Matt Kemp leaves the field with athletic trainer Nancy Pattersonon Wednesday night after straining his right hamstring in a 4-3 loss to the Angels (Associated Press)

Matt Kemp will have an MRI on his aching right hamstring today, which could be the biggest news the Dodgers receive all month.

Or not.

The Dodgers are averaging more than four runs a game the past week, despite benching Kemp once, then dropping him to fifth in the batting order, and watching him go 3 for 21 (.143) while he was in the lineup. The Dodgers were able to tread water for about a month while Kemp recuperated from his hamstring strains in May and June of last year. It wasn’t until mid-June that the Dodgers went into a tailspin — and that was with a lineup featuring Dee Gordon, Tony Gwynn Jr., Elian Herrera and Bobby Abreu among others on a nightly basis.
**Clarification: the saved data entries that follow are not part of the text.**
DFT results

Within PBE, the iridium beryllium silicide Ir$_2$BeSi (Fm$\bar{3}$m) is found to have a net magnetic moment μ of 0.00 μB/atom.
Within r2SCAN, the (001) facet of rubidium nickel arsenide RbNi$_2$As$_2$ (I4/mmm) (different cut, spin-unpolarized) is found to have a surface energy σ of 0.59 J m-2.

DFT results

Formula; Symmetry; Case; Functional; Result; expt.
trigonal HgCdTe2; P3m1, no. 156; under biaxial strain of +2% in the (0001) plane; TPSS; volume 37.4 Å³/atom; -
orthorhombic Ag2AuPd; Pmm2, no. 25; under biaxial strain of -2% in the (001) plane; DFT-PBEsol; volume 15.8 Å³/atom; -
face-centered cubic iridium; -; -; DFT (r2SCAN); "density of states within about 0.2 eV of the Fermi level 0.874 states/eV per atom; mean Fermi velocity 8.241 10⁵ m/s; shear modulus (Hill average) 233.0 GPa; Young's modulus (Hill average) 576.2 GPa; elastic constant C11 619.1 GPa; elastic constant C12 237.4 GPa"; shear modulus = 209.7 GPa, Young's modulus = 530 GPa, C11 = 599.47 GPa (single crystal, 298 K), C12 = 242 GPa (single crystal, 300 K)
trigonal Si2GeSn; P3m1, no. 156; under biaxial strain of -1.5% in the (0001) plane; DFT (LDA); computed band gap 0.00 eV; -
formula	space group	system	functional	remark	computed VBM–CBM gap [eV]
CuAsS	#60	-	DFT-PBEsol	doubtful: the gap is so narrow that the bands may be crossed or inverted	0.07
K<sub>6</sub>Na<sub>6</sub>BiSb<sub>3</sub>	#8	-	r2SCAN0	-	1.52
SnTe<sub>3</sub>	#63	-	rVV10	doubtful: it relaxed to a cell whose proportions differ from the given one's by over 8%	0.00
CsTl<sub>2</sub>TaSe<sub>4</sub>	#121	-	DFT-HSE06	-	3.00
Ba<sub>2</sub>CuInO<sub>3</sub>S	#129	+1.5% shear strain between [110] and [001]	MN15	doubtful: the cells may differ in a second way, such as a distortion that only some of them made, so their differences needn't come from the stated change	3.38
AgGeSeF	#129	-	DFT-HSE06	-	1.67
ordered In$_{0.2}$Ga$_{0.2}$Al$_{0.6}$Sb	R3m	R3m chemical order, 21% hetero-pairs	DFT-r2SCAN	-	0.44
YRu3Si2	P6/mmm	+1% biaxial strain in the (10-10) plane	DFT-PBEsol	-	0.00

Simulation summary

- FrPbBi in Imm2, (010) surface, 14.3 Å film: HSE06 hybrid DFT calculated smallest direct gap 1.101 eV
- In2AlP3 in P3m1, Mg substituting for In (site 3 of 4), 1 in 16: DFT (PBEsol) (remark: doubtful: the moment doesn't fit the electron count, so bands are partly filled on this k-mesh) net spin moment of the cell 0.547 μB, largest spin moment on one atom 0.052 μB
- SmPdP in P63/mmc, no. 194: HSE06 hybrid DFT density of states within about 0.4 eV of the Fermi level 0.859 states/eV per atom, spin polarisation near the Fermi level 86.40 %, largest spin moment on one atom 5.189 μB
- ordered HfS1.5Se0.5 in P21/m, no. 11, neutral S vacancy (VS) (site 2 of 3), supercell of 24 atoms: rVV10 calculated gap between filled and empty levels 0.000 eV
- Lu2Si2O7 in C2/m, no. 12, substitutional Ta on the Lu site (TaLu), 25% Ta doping: r2SCAN+SOC calculated widest gap near the Fermi level 3.885 eV, calculated gap between filled and empty levels 0.584 eV [experimental value: undoped Lu2Si2O7 (C2/m): optical gap = 7.15 eV (10 K, exciton peak in synchrotron VUV luminescence excitation)]
- SrLa2Ag in P4mm, no. 99, substitutional Y on the Sr site (YSr), 1 out of 8: HSE06 hybrid DFT density of states within about 0.4 eV of the Fermi level 1.029 states/eV per atom
- YPt2Cu2 in I4/mmm, no. 139, (100) surface plane, d_slab = 7.5 Å: HSE06 hybrid DFT density of states within about 0.2 eV of the Fermi level 0.222 states/eV per atom
- AlV3O6 in Cm, no. 8: r2SCAN meta-GGA volume 9.9 Å³ per atom
- SnPt2STe2Se3 in Cm: HSE03 (remark: doubtful: it includes the strain energy of another functional's geometry) energy of mixing from SnPt2SSe5 and SnPt2STe5 in the Cm structure -4.273 meV/atom
- WPt5 in Cmmm, no. 65, (010) surface plane, d_slab = 5.9 Å: HSE12s (remark: doubtful: it includes the strain energy of another functional's geometry) surface energy 1.77 J/m²
- Y3Cu8Ga in Cm, no. 8, substitutional Pd on the Cu site (PdCu) (site 2 of 4), 1 out of 24: r2SCAN meta-GGA substitution energy -1.16 eV
- Ta2MoMn in P4/mmm, no. 123, substitutional vanadium on the Ta site, 1 out of 16: r2SCAN+SOC substitution energy 0.38 eV
- RhCo in I41/amd, no. 141, (101) surface plane, d_slab = 13.0 Å: BLYP work function 3.90 eV
- CuGaAl in P4/nmm, no. 129: MGGAC density of states within about 0.4 eV of the Fermi level 0.263 states/eV per atom
- V2GaC in R3m, no. 160, (11-20) surface plane, d_slab = 4.3 Å: MACE-MPA-0 (machine-learned potential) surface energy 2.62 J/m²
- Mo2Ni in I4/mcm, no. 140: DFT (PBEsol) energy of formation 0.06 eV per atom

First-principles data

HISS run on F4O2Rb2Te, film with its surfaces parallel to the (110) planes, ~10 Å thick ({10-10} of the parent hexagonal lattice), outermost Rb replaced by K finished: IP = 8.3 eV
PBEsol run on As4Ga5P(100) surface [I-4m2, #119], d_slab = 4.0 Å finished: IP = 5.2 eV
mTASK run on Al5AsPSb3(11-20) surface [R3m, #160], d_slab = 4.2 Å finished: IP = 5.7 eV
SOGGA run on Br6Cd2Sn [C2/m, #12], 2D sheet, 1L finished: IP = 6.3 eV
BEEF-vdW run on Bi2F8Ni, point defect v_F (q = 0) (next to 2 Ni) in a sheet, supercell of 33 atoms (remark: doubtful) finished: IP = 5.7 eV
PBEsol run on Al3In2P5(11-20) surface [R3m, #160], d_slab = 4.0 Å finished: IP = 5.8 eV
AM05 run on BaScCuSe3 [P21/m], (010) surface, 8.0 Å film finished: IP = 4.6 eV
PBEsol+SOC run on hexalithium uranate (Li6UO6) [R-3m, #166], (10-11) facet, d_slab = 15.5 Å finished: IP = 4.4 eV
HSEsol run on 3R-WS2 [R3m], sheet, 2 layers (remark: doubtful) finished: IP = 5.8 eV [experiment: WS2 (R3m): ionisation energy = 5.74 eV (film, 1 layer)]
r²SCAN+rVV10 run on PbO [P212121], (010) surface, 8.2 Å film finished: IP = 4.6 eV
rSCAN run on Pb3SeTe2 [Pmmn], (010) surface, 12.7 Å film finished: IP = 4.7 eV
LAK run on GeSi(010) surface [P2_1/m, #11], d_slab = 3.9 Å, hydrogen termination finished: IP = 5.2 eV
HISS run on BaO3Pd(10-10) surface [P6_3mc, #186], d_slab = 14.7 Å finished: IP = 5.7 eV
HISS+SOC run on B2PbSe4(100) surface [I422, #97], d_slab = 11.1 Å finished: IP = 6.3 eV
rev-vdW-DF2 run on CoH6LiNa2(11-20) surface [P-3m1, #164], d_slab = 10.0 Å finished: IP = 4.3 eV
MS-B86bl run on Al3As2InSb2(11-20) surface [P3m1, #156], d_slab = 8.5 Å finished: IP = 4.9 eV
| compound | functional | remark | reaction energy E$_{rxn}$, non-interacting separate adsorbates [eV] |
|---|---|---|---|
| CH$_{3}$CCHCCH* → CH$_{3}$CCH* + CHC* on Si-terminated NiSi$_{2}$(111) | RPBE//rev-vdW-DF2 | not checked against measurements | 1.33 |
Calculated properties

With r²SCAN+U, we obtain for DyNiPtO4 (P-1) (remark: 4f moments left out; the magnetic order is undecided) a maximum atomic magnetic moment μ_max of 1.09 μB, a saturation magnetisation μ_0M_s of 0.07 T and an unsigned degree of spin polarisation at E_F of 23 %.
An O atom (bonded to 1 In and 2 Ga; 2.78 Å from the defect) at an O vacancy holding two H (charge +2; as one H on metal and a hydroxyl; the missing O was bonded to 2 Ga and 1 Zn; nearest metals Ga at 1.8 Å, Zn at 2.0 Å, Ga at 2.7 Å, Zn at 3.1 Å and Zn at 3.6 Å) in amorphous InGaZnO4 with a low mass density of 5.24 g cm⁻³ was studied in DFT-r2SCAN (remark: such values missed their lab check; a learned potential made the glass), where its quadrupole coupling C_Q of ¹⁷O equals 5.05 MHz and its field-gradient asymmetry η equals 0.39.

DFT results

When Ca2AsH in P4/mmm is calculated with DFT (PBE), the volume is 22.4 Å³ per atom.

When In4Al3GaP8 in P3m1 is calculated with DFT (PBEsol), the volume is 22.7 Å³ per atom.

We ran DFT (PBEsol) on ZrTaVSi6 in P2 and found that its volume is 14.5 Å³ per atom.

We ran PBE+D3(BJ) on WMoSe2Te2 in Pmn21 and found that its volume is 23.1 Å³ per atom.

We ran MACE-MPA-0 (machine-learned potential) on Ge2SnN4 in Pm and found that its volume is 14.0 Å³ per atom.

We ran rev-vdW-DF2 on TiPtSSe3 in C2/m and found that its volume is 21.3 Å³ per atom.

When HfSnS4 in C2/m is calculated with PBE+D3(BJ), the volume is 22.3 Å³ per atom.

When GeAs3 in Im-3m is calculated with MACE-MPA-0 (machine-learned potential), the volume is 20.2 Å³ per atom.

When 4H-Ge is calculated with DFT-LDA, the volume is 21.8 Å³ per atom. When Ge (Fd-3m) is measured, the volume is 22.63 Å³/atom (298 K, diffraction).

We ran MACE-MPA-0+D3(BJ) (machine-learned potential) on YSb2O4Br in P4/mmm and found that its volume is 15.9 Å³ per atom.

We ran DFT (PBE) on MnFeTe2 in P-3m1 and found that its volume is 19.8 Å³ per atom.

We ran PET-MAD-S 1.6 (machine-learned potential) on ZrMoN2 in P-6m2 and found that its volume is 11.1 Å³ per atom.

When YAl2N3 in Cmc21 is calculated with DFT (PBEsol), the volume is 12.4 Å³ per atom.

We ran PBE+D3(BJ) on Bi2Sb2TeSe5 in Pm and found that its volume is 28.1 Å³ per atom.

We ran DFT (PBEsol) on ordered MoAs0.5P1.5 in Cm and found that its volume is 14.9 Å³ per atom.

We ran MACE-MPA-0 (machine-learned potential) on In3PAsSb in P1 and found that its volume is 30.4 Å³ per atom.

First-principles data

Ga4AsBi3 (space group No. 38) by PBE → wavenumber of the lowest-lying optical phonon at the Brillouin zone centre (negative if imaginary) 26.27 cm-1
PbZnO2 (space group No. 129), under biaxial strain of +3% in the (001) plane, other dimensions fixed by PBEsol → wavenumber of the lowest-lying optical phonon at the Brillouin zone centre (negative if imaginary) 18.18 cm-1
Be2RuPt (space group No. 123) by PET-OMAD-S (machine-learned potential) → wavenumber of the lowest-lying optical phonon at the Brillouin zone centre (negative if imaginary) 110.8 cm-1
ScNO4 (space group I41/amd) by LDA → wavenumber of the lowest-lying optical phonon at the Brillouin zone centre (negative if imaginary) 33.68 cm-1
Pd3Cu3Sn2 (space group R-3m) by SevenNet-l3i5 (machine-learned potential) → wavenumber of the lowest-lying optical phonon at the Brillouin zone centre (negative if imaginary) 33.23 cm-1
Sb2SeTe2, sheet, +1.2% biaxial strain in its plane by PBE → wavenumber of the lowest-lying optical phonon at the Brillouin zone centre (negative if imaginary) 41.35 cm-1
aluminium nitride, -2.25% axial strain in the [11-20] direction by PBE → wavenumber of the lowest-lying optical phonon at the Brillouin zone centre (negative if imaginary) 230.3 cm-1, average high-frequency dielectric constant 4.528 [observed: unstrained AlN (P63mc): electronic permittivity 4.6]
L12 NbRu3, biaxial ε_∥ = -2.4%, (001) plane by PBE+D3(BJ) → wavenumber of the lowest-lying optical phonon at the Brillouin zone centre (negative if imaginary) 147.1 cm-1
NaNbS3 (space group No. 161) by PBE → wavenumber of the lowest-lying optical phonon at the Brillouin zone centre (negative if imaginary) 49.18 cm-1
Rb5AgSe3 (space group No. 189) by PET-MAD-S 1.6 (machine-learned potential) → wavenumber of the lowest-lying optical phonon at the Brillouin zone centre (negative if imaginary) 14.84 cm-1
Ge3C (space group No. 115) by vdW-DF → wavenumber of the lowest-lying optical phonon at the Brillouin zone centre (negative if imaginary) 118.0 cm-1
Pb2SnTiO6 (space group No. 44) by MACE-MPA-0 (machine-learned potential) → wavenumber of the lowest-lying optical phonon at the Brillouin zone centre (negative if imaginary) -42.04 cm-1
Na3LiS4 (space group No. 164) by SevenNet-l3i5+D3(BJ) (machine-learned potential) → wavenumber of the lowest-lying optical phonon at the Brillouin zone centre (negative if imaginary) 57.42 cm-1
L12 PdFe3 (space group Pm-3m) by PBE → wavenumber of the lowest-lying optical phonon at the Brillouin zone centre (negative if imaginary) 160.7 cm-1
CdI2-type stannic selenide, -2.25% axial strain in the [0001] direction by PBE+D3(BJ) → wavenumber of the lowest-lying optical phonon at the Brillouin zone centre (negative if imaginary) 128.3 cm-1
t-hafnium(IV) oxide, biaxial ε_∥ = +2%, (110) plane by CHGNet 0.3.0+D3(BJ) (machine-learned potential) → wavenumber of the lowest-lying optical phonon at the Brillouin zone centre (negative if imaginary) -93.58 cm-1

First-principles data

In the lab, MgF2 (P42/mnm) at ambient pressure shows a volume of 10.88 Å³/atom (diffraction). Within DFT (PBEsol), fluorite-type MgF2 (Fm-3m) (at 4 GPa) is found to have an average volume per atom of 9.6 A^3/atom.
Experimentally, GaO4P (P3121) has a volume of 12.60 Å³/atom (173 K, diffraction). GaO4P (I-4) was studied in DFT (PBEsol), where its average volume per atom equals 15.0 A^3/atom.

{"compound": "tetragonal BiSnIn", "space_group": "No. 107", "method": "mBEEF", "mean density of states in a window of roughly ±0.2 eV centred on EF [states/eV per atom]": 0.518, "average electron speed at the Fermi level [10⁵ m/s]": 10.65}
{"compound": "monoclinic Sb7O5F11", "space_group": "No. 5", "method": "G0W0+BSE", "Eb (lowest direct exciton) [eV]": 0.744, "optical gap (lowest bright exciton) [eV]": 5.149, "index of refraction n at a wavelength of 589 nm accounting for electron-hole attraction": 2.028}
DFT results

BiVZr₂ (I4/mcm) by r2SCAN → mean atomic volume 22 Å³ per atom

First-principles data

KBaFeRhO6 (F-43m) was studied in r2SCAN+U, where its V/N equals 12.5 Å3/atom. Lu₂MgSe₄ (No. 119) was studied in r2SCAN+rVV10, where its K0 equals 65 GPa.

First-principles data

the aqueous [MoO₃(C₂H₂O₃)]²⁻ ion (distorted trigonal bipyramidal, singlet, ligand bound by 1 alcohol O and 1 carboxyl O; ligand, in any protonation state: glycolate) was studied in ωB97M-V/SMD//B3LYP-D4 with no outer waters, where its Wiberg bond order from Mo to the ligand's alcohol O equals 0.62, its Wiberg bond order between molybdenum and the coordinated carboxyl oxygen equals 0.22, its Wiberg bond order, Mo–oxo (minimum) equals 1.45 and its largest Wiberg index of the Mo–oxido bonds equals 1.48.
the aqueous [MoO₂(C₆H₆O₇)(OH)]⁻ ion (distorted octahedral, singlet, ligand bound by 1 alcohol O and 2 carboxyl O, protonated at carboxyl O ×2; ligand, in any protonation state: citrate) was studied in ωB97M-V/SMD//B3LYP-D4 with no outer waters, where its Wiberg bond order from Mo to the ligand's alcohol O equals 0.69, its smallest Mo–O_carboxyl WBI equals 0.12, its largest molybdenum–carboxyl oxygen Wiberg bond order equals 0.28, its Wiberg bond order, Mo–oxo (minimum) equals 1.67, its largest Wiberg index of the Mo–oxido bonds equals 1.68 and its WBI of the Mo–O(hydroxide) bond equals 0.76.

With Hanley Ramirez due to return soon, there’s reason for optimism even if Kemp does need time on the DL.

He probably won’t need much time, if any.

“It’s not as bad as last year, but when you feel it grabbing you got to take it easy and make sure you take care of it cause it can get worse,” Kemp told colleague Clay Fowler after the Dodgers’ 4-3 loss to the Angels on Wednesday. “Probably about two years ago, I probably would have stayed in the game.”